Next Up: Tax Reform

Facing continued uncertainty about the fate of the congressional healthcare debate, we’re thinking a lot about the next issue on congressional Republicans’ wish list: tax reform.

It’s hard to really tell what Congress will be able to accomplish with regard to tax reform until we know what happens on healthcare.

Much like healthcare, the administration and Congress are discovering that comprehensive tax reform is proving too complicated to fast-track as they had initially planned. Considering tax reform’s historical track record, it may be prescient to conclude that the process is just beginning. It took more than two years to pass bipartisan tax legislation in 1986. Though a tax reform package is no longer expected before the August recess, if congressional Republicans hope to accomplish the effort this cycle, they will need to do it soon, before it becomes too difficult undertake in an election year.

The White House released a one-page tax plan in late April that outlined tax cut goals but did not provide particulars on how to pay for the reductions. National Economic Council Director Gary Cohn initially indicated that the administration would issue a more detailed plan later in the summer, but the House, Senate, and administration now plan to release unified legislation.

While the specifics of a plan remain elusive, everyone seems to agree that the House, Senate, and White House need to get on the same page before attempting to move forward, rather than taking the approach they used with healthcare. House Energy and Commerce Chair Greg Walden (R-OR) has posited that tax reform will be much smaller as well as delayed until next year if a healthcare bill fails to become law. And though there is agreement on process, there remain substantial disagreements over policy specifics.

Though comprehensive tax reform appears to us to be a heavy lift at this point in the legislative calendar, Treasury Secretary Steven Mnuchin said that the administration is committed to completing a tax reform package, and not just tax cuts, and to ensuring that they are paid for, though there is some disagreement in Congress about whether paying for a tax reform package is necessary. Senator Ron Wyden (D-OR) has indicated that a bipartisan tax package would be impossible if Secretary Mnuchin could not commit to a reform effort that avoids a tax cut for the country’s highest earners. Separately, Secretary Mnuchin has expressed support for allowing a longer time horizon for tax cuts that would add to the deficit, along the lines of Senator Pat Toomey’s (R-PA) proposal to expand the horizon to 20 or 30 years, from the current 10, and Senator Hatch has also warmed to the idea.

□ □ □ □ □

■ Exercise 1 ■
Decide whether each statement below agrees with the tax reform article. For each, answer yes or no and quote the words of the article that decide it.
(a) The White House's late-April tax plan explained how the tax cuts would be paid for.
(b) The bipartisan tax legislation of 1986 took more than two years to pass.
(c) Senator Pat Toomey's proposal would expand the time horizon for tax cuts from 10 years to 20 or 30 years.
■ Exercise 2 ■
Answer these questions using the tax reform article.
(a) Who is named as National Economic Council Director?
(b) Which committee does Greg Walden chair?
(c) According to Senator Ron Wyden, what would make a bipartisan tax package impossible?
■ Exercise 3 ■
According to the tax reform article, why would congressional Republicans need to act soon if they hope to accomplish tax reform this cycle?

■ Supplied data ■

□ □ □ □ □

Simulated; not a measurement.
{"formula": "Cs2GeCl6", "space_group": "Fm-3m", "property": "point defect", "of": {"defect": "interstitial Cl"}, "method": {"name": "HSE06 supercell at one k-point, with the atoms held where r²SCAN+rVV10 left them after a search in PBEsol, and corrected for its size", "program": "VASP 6.6.1, with our DFT code for the band gap and the permittivities, and pydefect 0.10.1 for the correction"}, "notes": ["Charges from +1 to −1 were calculated, in a supercell of 54 atoms whose images lie 12.4 Å apart. There, at one mean-value k-point, away from Γ, VASP relaxed nine defect structures with PBEsol, and then, with r²SCAN+rVV10, the best at each charge that the defect held. A relaxation stops, often at its first step in the second functional, once it is predicted to gain under 4 meV more in the first or 8 meV in the second, and that gain is counted. One that runs out of steps may have up to 50 meV left. The size correction (after Kumagai and Oba) uses a static permittivity of 5.0.", "Only its likeliest places were calculated, so a lower one may have been missed. Only the nearest neighbours are listed, so longer bonds may be left out.", "The remaining notes are on the crystal's structure and ground state.", "The gap of a halide in r²SCAN+rVV10 is typically 25 to 35% too narrow, by our tests."], "caution": "Some of these results are doubtful; see the notes after them.", "values": {"host_band_gap_eV": 3.46, "stable_charges": [1, -1], "transition_levels": [{"charges": "+1/-1", "above_valence_band_eV": 2.14, "below_conduction_band_eV": 1.33}]}, "structure": {"cell": {"a": 10.147}, "sites": [["Cs", "8c", 0.25, 0.25, 0.25], ["Ge", "4a", 0, 0, 0], ["Cl", "24e", 0.2281, 0, 0]], "relaxed_in": "r²SCAN+rVV10", "starting_structure": "a measured one from the Crystallography Open Database"}, "ground_state": {"method": "r²SCAN+rVV10", "program": "our DFT code", "energy_above_hull_meV_per_atom": 0, "magnetic_order": "none"}, "notes_on_the_results": {"notes": ["VASP then ran HSE06 on three of the defect's structures and on the perfect cell, with the atoms held. Those are the states that were stable in r²SCAN or might become so, and the hybrid hasn't tested any other charge. The valence-band top is the perfect cell's highest level, moved by r²SCAN's step from its k-point to the true top, and the gap of 3.5 eV is HSE06's by our DFT code.", "As the Fermi level rises through the gap, the defect's charge goes from +1 to −1. (+1/−1) lies 2.14 eV above the valence-band top and 1.33 eV below the conduction-band bottom. It takes more than one electron at once (negative U), and there the charge 0 lies 0.11 eV higher.", "Counting from the valence-band top, the study from r²SCAN+rVV10's energies, in the same gap, has (+1/−1) at 2.00 eV.", "At a charge of −1, it has 6 Cl at 2.93 Å. At a charge of +1, it has 2 Cl at 2.21 to 2.30 Å.", "HSE06 often makes so wide a gap too narrow, by a few tenths of an eV or, in the widest, by over 2 eV, so levels may lie further from one edge or both than is given, and one just inside the true gap may be missed."], "on_the_method": {"known_error": "This sort of defect wasn't checked systematically, but donors' levels deeper than 0.1 eV were 0.3 eV from measured ones on average, and anion vacancies' 0.5 eV."}}, "run_times": {"this_property": ["Our DFT code, r²SCAN single point, 2 runs (9 atoms): 6 s (4×4×4 k-mesh) and 7 s (6×6×6 k-mesh) on 4 vCPUs (AMD EPYC).", "Our DFT code, r²SCAN single point with band energies, 2 runs (9 atoms, 4×4×4 k-mesh): 6 s (bands at 20 k-points) and 6 s (bands at 2 k-points) on 4 vCPUs (AMD EPYC).", "Our DFT code, HSE06 single point (9 atoms, 4×4×4 k-mesh): 11 s on 16 vCPUs (AMD EPYC).", "Our DFT code, r²SCAN single point with band energies (9 atoms, 4×4×4 k-mesh, bands at 4 k-points): 7 s on 4 vCPUs (Intel Xeon).", "Our DFT code, r²SCAN DFPT Γ-point phonons, permittivity and Born charges with their ground state (9 atoms, 4×4×4 k-mesh, further k-points of its own for the field's response): 11 s on 16 vCPUs (AMD EPYC).", "pydefect, finite-size charge corrections, 11 runs: 1 to 3 s each on 4 vCPUs (AMD EPYC), summing to 22 s.", "Its runs, timed or not, include those on the perfect crystal, and the semilocal search for the defect's structures."]}}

□ □ □ □ □

■ Answer section 1 ■
(a) No: "did not provide particulars on how to pay for the reductions."
(b) Yes: "It took more than two years to pass bipartisan tax legislation in 1986."
(c) Yes: "expand the horizon to 20 or 30 years, from the current 10."

■ Answer section 2 ■
(a) Gary Cohn.
(b) The House Energy and Commerce Committee.
(c) Secretary Mnuchin being unable to commit to a reform effort that avoids a tax cut for the country's highest earners.

■ Answer section 3 ■
They would need to act soon because tax reform would become too difficult to undertake in an election year.